Wilberforce Alumni Association president Talbert Grooms states,
As alumni, we have the responsibility to commit our time and effort to developing and maintaining scholarship programs, assisting in recruiting efforts and supporting the mission of the University as well as the students. Each and every one of us has Wilberforce University to thank for the opportunities we have been given, and the success we have realized following our graduation.
The sentiment of Mr. Grooms’ statement is so true and is often shared and repeated by HBCU alumni throughout the country. I do have one question, however: Why as HBCU alumni do we wait until the doors are about to close before stepping-up and giving back? Why must there always be an emergency for us to answer the call? Why aren’t we initiating the call?
While I commend the effort by the Wilberforce alumni to make such a pledge, the decision was prompted by the institution’s possible loss of accreditation due to financial deficits and low enrollment. Unfortunately, this is not an isolated incident as we have witnessed other schools such Elizabeth City State University, Morris Brown College, St. Augustine’s University, Shaw University, and others make headlines recently for experiencing many of the same challenges. In each of these instances, much of the blame has been placed at the feet of the federal government for not doing more, but how long can we continue to blame others when we are not willing to do for ourselves?
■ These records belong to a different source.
Formula & Space group & Theory & Atomic volume [Å³ per atom] & observed \\
\hline
BaSr2O3 & P-3m1 & MACE-MPA-0 (machine-learned potential) & 18.9 & - \\
orthorhombic CdZn$_3$S$_3$Se & Amm2 & PBE+D3 & 21.8 & - \\
orthorhombic BiPdRbCsAs & Amm2 & DFT (LDA) & 32.8 & - \\
monoclinic PtTiSi$_2$ & P2$_1$/m & PET-OMAD-S (machine-learned potential) & 15.3 & - \\
monoclinic calcium bromide chloride (CaBrCl) & P2/m & DFT (LDA) & 28.3 & - \\
monoclinic PdAgCo$_5$ & P2$_1$/m & EAM (force field) & 12.7 & - \\
hexagonal Pd$_2$TeSe & P$\bar{6}$m2 & DFT-PBEsol & 19.5 & - \\
Nb2AsP & Imm2 & DFT-PBEsol & 16.4 & - \\
tetragonal ZrTiHf$_2$O$_8$ & P$\bar{4}$2m & DFT-r2SCAN & 10.7 & - \\
15R-zinc sulphide & - & DFT-PBEsol & 19.2 & volume 19.85 Å³/atom (15-layer polytype, diffraction) \\
triclinic Ga$_2$InAl$_3$As$_6$ & P1 & DFT-PBE & 24.5 & - \\
rhombohedral Zn$_3$Cd$_2$S$_4$Se & R3m & DFT-PBE & 23.2 & - \\
cubic ZnMgCs$_2$F$_6$ & Fm$\bar{3}$m & PET-MAD-S 1.6 (machine-learned potential) & 14.8 & - \\
NbMoN2 & P-6m2 & DFT-PBEsol & 10.3 & - \\
orthorhombic Al$_2$Ni$_2$CoTi & Amm2 & DFT-r2SCAN & 12.3 & - \\
monoclinic SnHfS$_4$ & P2$_1$ & PET-OMAD-S (machine-learned potential) & 21.1 & - \\
Mn2Co & Fmmm & DFT-PBEsol & 10.6 & - \\
Sn2Si4C3Ge3 & Cm & PET-OMat-S (machine-learned potential) & 17.4 & - \\
monoclinic Bi$_2$Sb$_2$S$_3$TeSe$_2$ & Cm & PBE+D3(BJ) & 26.3 & - \\
monoclinic Mg$_4$I$_5$Br$_3$ & Cm & PET-OMAD-S+D3(BJ) (machine-learned potential) & 28.9 & - \\
K2PdF4 & I4/mmm & PET-MAD-S 1.6 (machine-learned potential) & 17.1 & - \\
rhombohedral boron subphosphide (B$_6$P) & R$\bar{3}$m & DFT-PBE & 8.8 & - \\
orthorhombic Al$_2$Mg & Cmmm & EAM (force field) & 18.2 & - \\
Zn3CdO4 & Pm-3m & optB88-vdW & 11.0 & - \\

Simulation summary

monoclinic Sc$_{3}$SiTe$_{2}$ (#12), (010) facet, 18.0-Å-thick slab | hybrid DFT (HSE06) | density of states within about 0.2 eV of the Fermi level 0.349 states/eV per atom
orthorhombic Ti$_{3}$MoC$_{3}$ (#63), (001) facet, 4.3-Å-thick slab | DFT-PBEsol (remark: doubtful) | density of states within about 0.2 eV of the Fermi level 0.208 states/eV per atom
trigonal SrLaCu$_{2}$As$_{2}$ (#164) | SG4 | density of states within about 0.2 eV of the Fermi level 0.364 states/eV per atom
Zr3FeCu (C2/m), (100) surface, 7.8 Å film | r2SCAN+rVV10 | density of states within about 0.2 eV of the Fermi level 1.002 states/eV per atom
ScRhCu2 (I4/mmm) | DFT (r2SCAN) | density of states within about 0.2 eV of the Fermi level 0.296 states/eV per atom | mean Fermi velocity 4.902 10⁵ m/s
SrCrNiP2 (I-4m2), (100) surface, 11.4 Å film | DFT-PBEsol | density of states within about 0.2 eV of the Fermi level 0.561 states/eV per atom | spin polarisation near the Fermi level -2.25 % | largest spin moment on one atom 2.513 μB
Ta$_{3}$In, slab model of the (110) surface, about 7 Å thick, with cadmium in place of the outermost indium | DFT (r2SCAN) | density of states within about 0.2 eV of the Fermi level 0.913 states/eV per atom
rhombohedral Ga$_{2}$S$_{2}$Te (#166), 2D sheet, 1-layer | rVV10 | density of states within about 0.2 eV of the Fermi level 0.295 states/eV per atom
Calculated properties

## clean Ru(0001) compared with amorphous SiO2 with an OH density of 4.1 nm⁻², initial uptake of tricarbonyl(trimethylenemethane)ruthenium after the inhibitor thiophene (100 Pa; a full layer wherever it stays), precursor at 10 Pa
transition-state theory on rev-vdW-DF2//r2SCAN+rVV10 (no better than guessing on published processes) results
remark: this method missed its lab check on sticking probabilities; first steps on ideal surfaces, not a film's selectivity; one patch of a glass that a learned potential made; the reference surface relaxed to a lower form; the slab has a lower form; this approach missed its lab check on selectivity; uptake on Ru(0001) may be too high
log10(R_Ru(0001)/R_SiO2) for uptake at 150 °C: 3.2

DFT results

compound  system  theory  remark  result
glassy InGaZnO4  Zn atom (bonded to 4 O; 2.64 Å from the defect) at an O vacancy (charge +2; the missing O was bonded to 1 Ga and 2 Zn; nearest metals Zn at 2.6 Å, Zn at 2.8 Å, Zn at 2.9 Å, Ga at 2.9 Å and Ga at 3.5 Å)  HSE06 on r2SCAN geometries  such values missed their lab check; a learned potential made the glass  ⁶⁷Zn quadrupolar coupling constant C_Q 32.0 MHz
a-In-Zn-O (cation ratio In:Zn = 1:3)  Zn atom (neighbours O at 1.98, 2.06, 2.08 and 2.32 Å; H at 1.71 Å; nearest metal Zn at 2.82 Å; 1.71 Å from the defect) at interstitial H (charge -1; as H on metal; nearest metals Zn at 1.7 Å, Zn at 1.8 Å, In at 2.7 Å, Zn at 2.7 Å and Zn at 2.9 Å)  LAK on r2SCAN geometries  such values missed their lab check; a learned potential made the glass; usually not the lowest form at this charge  ⁶⁷Zn quadrupolar coupling constant C_Q -21.8 MHz; EFG tensor asymmetry 0.74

DFT results

r2SCAN+rVV10 with HSE06 band edges predicts that tetragonal zirconia(100)/trigonal calcium metaantimonate (10-12), fit 2 has a valence offset (film less substrate) of 0.506 eV and a conduction offset (film less substrate) of 1.39 eV.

Something to think about: When you were a student at an HBCU, 90 percent of the student body was on some sort of financial aid and regrettably, that figure is the same if not higher today. Someone paid it forward for you and whereas HBCU alumni should be willing to return the favor, they do not. HBCU alumni giving ranges from 7-12 percent on average yet our buying power is expected to eclipse $1.1 trillion in 2015. Are we really going to go shopping with all that money? How much more stuff do we need?
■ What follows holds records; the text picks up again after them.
| Crystal | Space group | Method | Result |
|---|---|---|---|
| TiV6Ga | Amm2 | DFT-r2SCAN | first-neighbor distance r(V–V) 2.53 Å; Ti–V nearest-neighbor distance 2.60 Å; V–Ga nearest-neighbor distance 2.64 Å |
| Br4 Co1 Cs1 K1 | #11 | r2SCAN+U+rVV10 | Co–Br nearest-neighbor distance 2.39 Å; K–Br nearest-neighbor distance 3.27 Å; Cs–Br nearest-neighbor distance 3.53 Å |
| Al1 Mo2 V2 | #12 | DFT-r2SCAN | V–Mo nearest-neighbor distance 2.62 Å; first-neighbor distance r(Al–Al) 2.64 Å |
| As1 Ce1 Na1 O5 | #15 | DFT-r2SCAN | As–O nearest-neighbor distance 1.69 Å; Ce–O nearest-neighbor distance 2.11 Å; Na–O nearest-neighbor distance 2.32 Å |
| Ba3 S2 Se1 | #15 | r2SCAN+rVV10 | Ba–S nearest-neighbor distance 3.17 Å; Ba–Se nearest-neighbor distance 3.25 Å |
| Cu1 F6 Fr1 In1 | #74 | DFT-r2SCAN | Cu–F nearest-neighbor distance 1.88 Å; In–F nearest-neighbor distance 2.06 Å; Fr–F nearest-neighbor distance 3.23 Å |
| Co3 Fe1 | #2 | DFT-r2SCAN | Fe–Co nearest-neighbor distance 2.42 Å; first-neighbor distance r(Co–Co) 2.43 Å |
| Br6 Cs2 K1 Ni1 | #164 | r2SCAN+U+rVV10 | Ni–Br nearest-neighbor distance 2.54 Å; K–Br nearest-neighbor distance 3.17 Å; Cs–Br nearest-neighbor distance 3.64 Å |
| Ag3 Bi1 O3 | #80 | DFT-r2SCAN | Bi–O nearest-neighbor distance 2.06 Å; Ag–O nearest-neighbor distance 2.13 Å |
| AgIn(SeO3)2 | Pnma | DFT-r2SCAN | Se–O nearest-neighbor distance 1.70 Å; In–O nearest-neighbor distance 2.13 Å; Ag–O nearest-neighbor distance 2.54 Å |
| Mg1 N4 Sc1 Ta2 | #10 | DFT-r2SCAN | Ta–N nearest-neighbor distance 2.17 Å; Mg–N nearest-neighbor distance 2.19 Å; Sc–N nearest-neighbor distance 2.22 Å |
| C2H8Br2CdN4S2 | #62 | r2SCAN+rVV10 | N–H nearest-neighbor distance 1.01 Å; C–N nearest-neighbor distance 1.32 Å; C–S nearest-neighbor distance 1.72 Å; H–Br nearest-neighbor distance 2.36 Å; Cd–S nearest-neighbor distance 2.53 Å |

As African Americans, our history suggest that we have been philanthropic since arriving in this country in the 1600’s and there’s significant research showing that we give 25 percent more of our disposable income to charity than do Whites. However, when it comes to education, the one area that has helped to level the professional playing field for so many of us, our actions or lack there of indicate that it’s someone else’s responsibility. As HBCU graduates, we are the immediate beneficiaries and should be the most loyal and consistent stakeholders.
The predictions suggest that we may have fewer than 100 HBCUs in the next ten-years and the 2013 closing of St. Paul’s College should be a wake up call that your alma mater might be next. How proud of your school are you? Proud enough to keep it open? One thing for sure is that Wilberforce alumni are just that proud.